(Beginning of Text provided)

This album spans the repertoire of the modern guitar from its beginnings at the turn of the twentieth century to today's generation of active guitarist-composers, many of whom have been key figures in its development. The common thread is the expression of native cultural traditions and the fusion of ethnic styles from Spain, North America, and Latin America.

“Over the last half-century, Canada has become well-known for producing several outstanding classical guitarists...One such guitarist is Vincea McClelland, who for more than twenty years has been dazzling audiences in countless countries around the globe. Her most recent disc, "Classique!", is a selection of works from Spain, North America, and South America. Interestingly, McClelland not only showcases how the music contrasts from one region to the next, she also reveals the vast varieties of compositions within each individual region. McClelland's well-tempered musical voice ensures that her interpretations are an ideal combination of mature sophistication and soul-moving energy. She unabashedly utilizes her distinctive color palette to guide the listener through rich, sonorous melodies, as well as bright, fast paced dances. Meanwhile, her distinctive quick attack on the treble strings is perfectly suited for the many compositions which feature rhythmic bursts and sudden flourishes. In this recording, McClelland has shown that despite all of her previous accomplishments, she has much more music yet to share with the world.” © Timothy Smith,

"This CD contains a nice variety of styles, with interesting repertoire mixing the familiar (Turina's Soleares) and the not-so-often-recorded (Llobet's gracefully played Leonesa). Regino Sainz de la Maza's Zapateado is played with lively, energetic phrasing, pressing ahead with buoyant energy...Particularly notable is Canadian Patrick Kearney's Collage, a rhapsodic piece which juxtaposes sections of rich, spacious arpeggios, folk/jazz strumming, crystalline harmonics, modern counterpoint, romantic lyricism, delicate and precise soprano filigree, all performed by Vincea McClelland in a dynamic, intelligent manner which holds the piece together. This piece confirms without a doubt that we are listening to an experienced, solid musician. The substantial Collage is preceded by Andrew York's Faire, played with a very comfortable feel with clean passagework, followed by David Qualey's Latin/jazz Santa Cruz for a very satisfying set of pieces from North America...The recording quality is pristine, with extreme clarity adding to the generally clean performance...The booklet is first-rate, artistically presented with informative text." Soundboard Magazine Vol. 34 (Journal of the Guitar Foundation of America)

(End of Text provided)

§ **Instructions to follow**
According to the text about the guitar album, which composer wrote the piece "Collage"?

(Beginning of Extracted information)

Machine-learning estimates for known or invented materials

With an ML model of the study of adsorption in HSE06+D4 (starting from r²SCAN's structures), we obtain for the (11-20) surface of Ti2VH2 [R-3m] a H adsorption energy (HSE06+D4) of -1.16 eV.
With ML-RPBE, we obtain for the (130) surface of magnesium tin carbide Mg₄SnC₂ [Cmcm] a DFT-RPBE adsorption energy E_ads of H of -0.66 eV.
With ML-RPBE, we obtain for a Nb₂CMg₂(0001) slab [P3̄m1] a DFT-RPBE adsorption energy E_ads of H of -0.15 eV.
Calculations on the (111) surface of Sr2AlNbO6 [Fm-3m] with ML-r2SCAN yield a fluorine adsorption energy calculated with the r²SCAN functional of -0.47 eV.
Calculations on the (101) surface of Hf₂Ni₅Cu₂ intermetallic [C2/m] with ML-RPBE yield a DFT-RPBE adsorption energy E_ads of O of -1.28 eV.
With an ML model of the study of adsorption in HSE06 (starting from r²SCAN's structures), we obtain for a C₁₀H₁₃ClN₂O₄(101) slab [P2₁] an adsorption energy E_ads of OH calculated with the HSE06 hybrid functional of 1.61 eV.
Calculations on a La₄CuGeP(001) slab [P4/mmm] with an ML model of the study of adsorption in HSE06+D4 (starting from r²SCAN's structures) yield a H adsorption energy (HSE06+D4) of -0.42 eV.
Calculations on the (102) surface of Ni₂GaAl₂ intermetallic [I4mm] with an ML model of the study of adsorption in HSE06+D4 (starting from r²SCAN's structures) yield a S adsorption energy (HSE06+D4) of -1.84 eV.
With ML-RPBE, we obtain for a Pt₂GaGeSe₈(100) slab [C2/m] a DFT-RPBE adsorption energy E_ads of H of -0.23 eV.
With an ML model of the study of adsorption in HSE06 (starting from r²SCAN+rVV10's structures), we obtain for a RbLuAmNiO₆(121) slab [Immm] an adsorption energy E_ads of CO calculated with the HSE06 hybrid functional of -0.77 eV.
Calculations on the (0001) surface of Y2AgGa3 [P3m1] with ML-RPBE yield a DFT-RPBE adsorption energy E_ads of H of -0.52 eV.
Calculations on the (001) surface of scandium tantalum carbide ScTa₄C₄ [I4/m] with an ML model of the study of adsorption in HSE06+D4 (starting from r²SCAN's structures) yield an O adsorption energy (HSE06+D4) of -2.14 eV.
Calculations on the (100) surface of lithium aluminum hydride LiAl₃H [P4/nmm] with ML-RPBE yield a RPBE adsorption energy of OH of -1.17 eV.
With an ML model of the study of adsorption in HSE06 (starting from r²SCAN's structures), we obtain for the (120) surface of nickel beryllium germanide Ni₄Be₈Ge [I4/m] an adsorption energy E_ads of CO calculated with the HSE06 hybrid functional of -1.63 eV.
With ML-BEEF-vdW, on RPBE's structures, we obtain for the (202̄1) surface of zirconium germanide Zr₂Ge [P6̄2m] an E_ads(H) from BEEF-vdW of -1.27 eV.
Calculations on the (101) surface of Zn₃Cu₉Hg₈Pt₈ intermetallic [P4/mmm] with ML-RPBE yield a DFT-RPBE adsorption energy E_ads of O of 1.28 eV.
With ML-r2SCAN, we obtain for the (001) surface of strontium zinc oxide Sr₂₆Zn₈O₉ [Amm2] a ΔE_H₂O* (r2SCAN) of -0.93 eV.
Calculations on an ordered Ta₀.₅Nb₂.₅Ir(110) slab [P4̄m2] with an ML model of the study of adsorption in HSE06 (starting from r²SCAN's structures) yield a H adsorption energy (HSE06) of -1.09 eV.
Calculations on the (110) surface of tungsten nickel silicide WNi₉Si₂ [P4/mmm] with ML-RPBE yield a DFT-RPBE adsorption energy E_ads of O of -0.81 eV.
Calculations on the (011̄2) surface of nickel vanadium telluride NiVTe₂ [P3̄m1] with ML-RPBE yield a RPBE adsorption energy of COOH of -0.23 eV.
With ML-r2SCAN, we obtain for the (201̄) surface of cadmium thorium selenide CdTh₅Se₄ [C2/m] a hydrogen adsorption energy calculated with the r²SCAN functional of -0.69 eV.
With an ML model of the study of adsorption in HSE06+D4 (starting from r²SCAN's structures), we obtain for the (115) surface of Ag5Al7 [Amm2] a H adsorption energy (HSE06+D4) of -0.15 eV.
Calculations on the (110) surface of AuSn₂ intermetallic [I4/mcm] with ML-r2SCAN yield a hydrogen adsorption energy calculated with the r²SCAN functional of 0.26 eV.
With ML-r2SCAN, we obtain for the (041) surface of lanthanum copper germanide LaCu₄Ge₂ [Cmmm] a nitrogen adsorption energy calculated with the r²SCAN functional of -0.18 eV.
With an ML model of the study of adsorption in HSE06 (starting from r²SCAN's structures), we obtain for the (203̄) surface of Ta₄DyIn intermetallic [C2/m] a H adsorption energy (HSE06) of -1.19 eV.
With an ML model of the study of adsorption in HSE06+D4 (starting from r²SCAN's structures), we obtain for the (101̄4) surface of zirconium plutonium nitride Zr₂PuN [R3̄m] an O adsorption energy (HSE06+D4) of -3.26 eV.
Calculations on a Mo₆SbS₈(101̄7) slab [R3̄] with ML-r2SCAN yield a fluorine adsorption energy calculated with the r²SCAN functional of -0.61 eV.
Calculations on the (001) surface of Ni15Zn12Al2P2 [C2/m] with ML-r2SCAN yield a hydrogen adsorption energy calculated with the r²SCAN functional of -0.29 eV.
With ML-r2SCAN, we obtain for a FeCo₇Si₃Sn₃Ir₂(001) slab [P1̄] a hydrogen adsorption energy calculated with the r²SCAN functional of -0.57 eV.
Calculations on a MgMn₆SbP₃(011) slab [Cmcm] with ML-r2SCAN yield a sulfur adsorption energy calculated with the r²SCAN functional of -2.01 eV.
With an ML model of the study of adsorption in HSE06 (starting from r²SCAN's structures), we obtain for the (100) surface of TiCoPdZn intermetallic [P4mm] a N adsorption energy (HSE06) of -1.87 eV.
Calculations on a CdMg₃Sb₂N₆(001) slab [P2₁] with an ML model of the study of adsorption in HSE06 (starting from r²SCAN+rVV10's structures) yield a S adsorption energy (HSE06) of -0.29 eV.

(End of Extracted information)

§ **Reply to the task**
Patrick Kearney